How A Ex-Naughty Dog Dev Is Taking Facial Capture To The Next Level By Surpassing The Uncanny Valley

John Hable on faking triggers to fool our FFA and getting past the uncanny valley.

Posted By | On 10th, May. 2015

filmic world

The games industry is an exciting place to work in. The amount of creativity could be astonishing at the times. There is a continuous cycle of learning, and a passionate drive to take creative technology to the next level. One such game developer who is pushing to make things easier in the facial capture department is John Hable. Hable has a fascinating portfolio. He has been a video games programmer since 2005, worked with EA on the Tiger Woods 2007 Ucap project, the cancelled Spielberg project (LMNO) and landed up working with one of the most notorious games studios in the world: Naughty Dog.
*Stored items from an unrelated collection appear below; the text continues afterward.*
DFT results

formula, symmetry, system, experimental value, functional, remark, result
LuCuNBr, P3m1, on the lattice of LuCuNI, -, DFT (PBEsol), without LO-TO splitting, highest Γ-point phonon frequency 587 1/cm
Al2 In1 P3, "Pmm2, #25", -2.4% equibiaxial strain in (010), -, HSE06@PBE, -, computed direct band gap 1.921 eV
ordered SnS₀.₁₂₅Te₀.₈₇₅, "Pmmm, #47", -3% equibiaxial strain in (100), -, DFT (PBEsol), -, cell volume per atom 28.8 A^3/atom
Hf3 S8 Sn1, "P3̄m1, #164", -, -, hybrid DFT (HSE06), -, computed direct band gap 2.492 eV
alpha2-Ti₃Ga, -, shear strain of +4.5% between the [112̄0] and [0001] directions, -, mBJ, -, computed VBM–CBM gap 0.00 eV
C5 Si2 Ti1 V2, "R3m, #160", with the lattice vectors of TiMo₂Si₂C₅, -, DFT (PBE), -, magnetic moment 0.05 Bohr magnetons per atom
Co7Ge4, P-6m2, +0.5% biaxial strain in the (0001) plane, -, SevenNet-0 (machine-learned potential), -, cell volume per atom 12.5 A^3/atom
ScLuO3, R-3c, -, -, DFT (PBEsol), doubtful, computed VBM–CBM gap 3.46 eV
Al1 Bi2 Fe1 O6, "Amm2, #38", -, -, DFT (PBE), doubtful, electron band mass 2.91 m₀
Pb4 S5 Sn1, "Immm, #71", -, -, PET-OMAD-S (machine-learned potential), -, modulus of rigidity (Hill average) 25.30 GPa; Young's modulus (Voigt–Reuss–Hill average) 65.51 GPa; polycrystalline Poisson's ratio ν (Hill average) 0.295; longitudinal acoustic velocity (polycrystalline average) 3.457 km s⁻¹; polycrystalline shear wave velocity 1.865 km s⁻¹; Debye temperature from elastic constants 211.2 K
C2 Lu1 Nb1, "R3̄m, #166", -, -, DFT (PBEsol), -, formation energy from the elements -0.62 eV/atom
TiAl2, Cmmm, -2.4% biaxial strain in the (001) plane, unstrained TiAl2 (Cmmm): volume = 16.09 Å³/atom (diffraction), DFT (r2SCAN), -, cell volume per atom 15.2 A^3/atom
IrPtCuAl3, Pmmm, -, -, PET-OMAD-S (machine-learned potential), -, formation energy from the elements -0.43 eV/atom
As1 In1 Pd5, "P4/mmm, #123", +2% equibiaxial strain in (001), -, MACE-MPA-0 (machine-learned potential), -, strain energy per atom 6.489 meV/atom; mean in-plane stress σ_∥ (positive = tensile) 3.009 GPa
Be1 Pb2 Sr1 Ti1, "P4/nmm, #129", -0.75% equibiaxial strain in (001), -, DFT (PBEsol), doubtful, magnetic moment 0.25 Bohr magnetons per atom
cubic PbHfO₃, -, -, "PbHfO3 (perovskite, Pbam): band gap = 3.4 eV (optical measurement)", hybrid DFT (HSE06), -, computed VBM–CBM gap 3.53 eV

Simulation summary

Crystal & System & Theory & Remark & Result \\
\hline
clean (0001) surface of cobalt & surface Co atom (bonded to 9 Co, and to Cl of the adsorbate; level with the adsorbate-free surface's top heavy atom; one of 3 alike) beside reacted MoO2Cl2 (split into ClMoO2 (on Co) and Cl (on Co)), coverage 1.19 per nm² & RPBE ΔSCF on r²SCAN+rVV10 geometries & its lab check passed, but had no case like this; its calibration, in a metal, may not carry over; other products may be lower; about the mean of a spin-split line & Fermi-referenced Co 2p3/2 XPS binding energy calibrated to a single measured peak 778.09 eV \\
adsorbate-free CoSi₂(111) cut to expose an intact Si-Co-Si sandwich layer & surface Co atom (bonded to 7 Si, and to C of the adsorbate; 0.4 Å below the adsorbate-free surface's top heavy atom) beside reacted EtCOOH (split into C3H5O (on Co and Si) and OH (on Si)), coverage 0.91 per nm² & r²SCAN ΔSCF on r²SCAN+rVV10 geometries & its lab check passed, but had no case like this; its calibration, in a metal, may not carry over; other products may be lower & Fermi-referenced Co 2p3/2 XPS binding energy calibrated to a single measured peak 778.94 eV \\
pristine RuAl(110) & Co atom (bonded to 5 C and Co) of intact adsorbed dicobalt hexacarbonyl tert-butylacetylene, coverage 1.00 per nm² & r²SCAN ΔSCF on r²SCAN+rVV10 geometries & its lab check passed, but had no case like this; its calibration, in a metal, may not carry over; at best metastable, as a reacted form is lower; less sure for a transition metal in a compound & Fermi-referenced Co 2p3/2 XPS binding energy calibrated to a single measured peak 779.99 eV \\
amorphous SiO₂ with 4.1 OH groups/nm² & Co atom (in a molecule with no bond to the surface; bonded to 5 C and Co; one of 2 alike) of intact adsorbed dicobalt hexacarbonyl tert-butylacetylene, coverage 0.69 per nm² & r²SCAN ΔSCF on r²SCAN+rVV10 geometries & its lab check passed, but had no case like this; one small patch, and a learned potential made the glass; the surface is metastable, as it has a lower form; its calibration, in a metal, may not carry over; less sure for a transition metal in a compound & Co 2p3/2 core-level binding energy (CLBE, from the surface's pre-adsorption vacuum level, aligned to one measured peak) 786.21 eV \\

PBE+D3(BJ) gives SnGe (Pmma) (+0.75% shear strain between [100] and [010]) (remark: doubtful) a N(E) within ~0.2 eV of EF of 0.099 states/eV per atom. r2SCAN predicts that Ni1 Pd1 Si1 (P3m1) (remark: doubtful: it relaxed to a cell whose proportions differ from the given one's by over 8%) has a N(E) within ~0.2 eV of EF of 0.388 states/eV per atom.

He was the tech lead behind the lighting technology used in Uncharted 2: Among Thieves and partially worked on Uncharted 3: Drake’s Deception  and The Last of Us. Moving on from Naughty Dog, he is currently the founder of Filmic Worlds, a new company that focuses on scanning actors for video games. During his new venture, he learned that scanning data from raw scans to blend shapes requires long hours of manual work. With months of research, Hable has finally found a way to build a customized pipeline that allows an artist to develop a face rig from facial scans. This essentially means that a development team does not need ton of artist guys to capture individual data resulting into savings of cost and time.

So how does this work?

“To give your readers the short version, my theory is that the Uncanny Valley is triggered by the Fusiform Face Area (FFA) rejecting the face.  Basically, the area of your brain that processes faces is completely different from the area of your brain that processes everything else,” Hable said to GamingBolt.

But what exactly is Uncanny Valley? It’s creating the right balance with regards to how characters look. As characters begin to look too realistic, they become creepy. “Something about them looks wrong which gets in the way of the viewer developing an emotional attachment to the CG character,” Hable tells us.

“This effect has been verified by studying people with brain damage.  Some people have had brain damage to their FFA and they can not recognize faces.  This condition is called Prosopagnosia.  They can recognize cars, handwriting, clothes, etc. but they can not distinguish their family members from a random person off the street.”

“Other people have the reverse problem called Visual Agnosia.  They have had brain damage to part of their brain but their FFA is still intact.  These people can only recognize faces.  They can see colors and basic shapes but they can not recognize objects, read handwriting, etc.”

“So my theory is that the Uncanny Valley is due to the FFA rejecting the image.  If we can figure out what those triggers are and put them in our faces then we should be able to cross the Uncanny Valley even if they are not photoreal.”

He further explains that how this process will actually work. “We can solve this problem by capturing an animated color map of the human face.  The most well known game that used this technique is LA Noire, although we did a similar thing for Tiger Woods 2007.  If you capture those color changes and then play them back in real time then for some reason the face crosses the uncanny valley.  The face is not photoreal.  You would never mistake it for a photograph of a person.  But that animated color information is enough to make our FFA accept the face and thus cross the uncanny valley.”

“Unfortunately, capturing the color changes during a mocap shoot is prohibitive for many, many reasons.  Even though the quality is great, the technology has never really taken off because it does not fit with the production logistics of most games.”

“The solution that I’ve settled on is to capture some set of poses with color changes, and then blend between those color maps. You would capture a color map for your model in a neutral pose, a color map for jaw open, a color map for eyebrows up, etc.  Then you can animate your face using standard motion capture solutions and blend between those color maps automatically.  For example, as the character’s rig opens his or her mouth, we can blend in the color changes from skin stretching in addition to moving the geometry.”

Hable acknowledges that he is not the first person to work with such a concept. In fact he got his inspiration from an ICT paper on Polynomial Displacement Maps.

“Of course, I’m not the first person to experiment with this concept. The inspiration for this approach was the ICT paper on Polynomial Displacement Maps. ICT later created the data for Digital Ira, which was then used in the Activision and NVIDIA demos. Those were great research projects but they do not necessarily scale to the giant volume of data that video games need. That’s why I founded Filmic Worlds, LLC.”

“In the Fimic Worlds capture pipeline the talent gets solved into a set of blendshapes including both the geometry and the stabilized color map.  In other words, it’s a production ready solution to blend the color maps along with the geometry.  If we can do that correctly, we should be able to fake those triggers to fool our FFA and get past the uncanny valley.”